ASSIGNMENT: In the records below, find the line with "Calculated properties" and the line with "According to r²SCAN+rVV10, FeB-type". Print both exactly, along with every line between them, and no other line.

SOURCE DATA:
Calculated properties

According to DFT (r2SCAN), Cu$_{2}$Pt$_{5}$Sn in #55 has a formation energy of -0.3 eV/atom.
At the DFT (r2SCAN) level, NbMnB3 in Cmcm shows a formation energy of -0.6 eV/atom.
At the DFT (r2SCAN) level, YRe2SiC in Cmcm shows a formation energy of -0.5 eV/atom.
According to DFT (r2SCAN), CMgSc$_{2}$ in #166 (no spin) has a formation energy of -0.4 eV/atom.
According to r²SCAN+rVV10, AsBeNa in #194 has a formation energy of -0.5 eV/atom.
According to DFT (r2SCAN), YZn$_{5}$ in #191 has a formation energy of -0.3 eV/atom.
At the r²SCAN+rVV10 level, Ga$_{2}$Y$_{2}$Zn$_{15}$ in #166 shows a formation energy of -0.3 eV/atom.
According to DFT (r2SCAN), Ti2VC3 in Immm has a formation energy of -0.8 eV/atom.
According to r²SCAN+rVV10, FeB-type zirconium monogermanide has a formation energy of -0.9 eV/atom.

--

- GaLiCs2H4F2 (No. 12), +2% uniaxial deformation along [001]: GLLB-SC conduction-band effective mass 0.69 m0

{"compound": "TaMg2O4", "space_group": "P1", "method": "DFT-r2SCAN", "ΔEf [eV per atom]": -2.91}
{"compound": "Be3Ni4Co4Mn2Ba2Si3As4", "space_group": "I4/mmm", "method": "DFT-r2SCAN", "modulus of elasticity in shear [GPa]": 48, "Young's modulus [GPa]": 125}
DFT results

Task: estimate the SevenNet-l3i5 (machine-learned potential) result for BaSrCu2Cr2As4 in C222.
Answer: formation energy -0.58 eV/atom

RESULT:
Calculated properties

According to DFT (r2SCAN), Cu$_{2}$Pt$_{5}$Sn in #55 has a formation energy of -0.3 eV/atom.
At the DFT (r2SCAN) level, NbMnB3 in Cmcm shows a formation energy of -0.6 eV/atom.
At the DFT (r2SCAN) level, YRe2SiC in Cmcm shows a formation energy of -0.5 eV/atom.
According to DFT (r2SCAN), CMgSc$_{2}$ in #166 (no spin) has a formation energy of -0.4 eV/atom.
According to r²SCAN+rVV10, AsBeNa in #194 has a formation energy of -0.5 eV/atom.
According to DFT (r2SCAN), YZn$_{5}$ in #191 has a formation energy of -0.3 eV/atom.
At the r²SCAN+rVV10 level, Ga$_{2}$Y$_{2}$Zn$_{15}$ in #166 shows a formation energy of -0.3 eV/atom.
According to DFT (r2SCAN), Ti2VC3 in Immm has a formation energy of -0.8 eV/atom.
According to r²SCAN+rVV10, FeB-type zirconium monogermanide has a formation energy of -0.9 eV/atom.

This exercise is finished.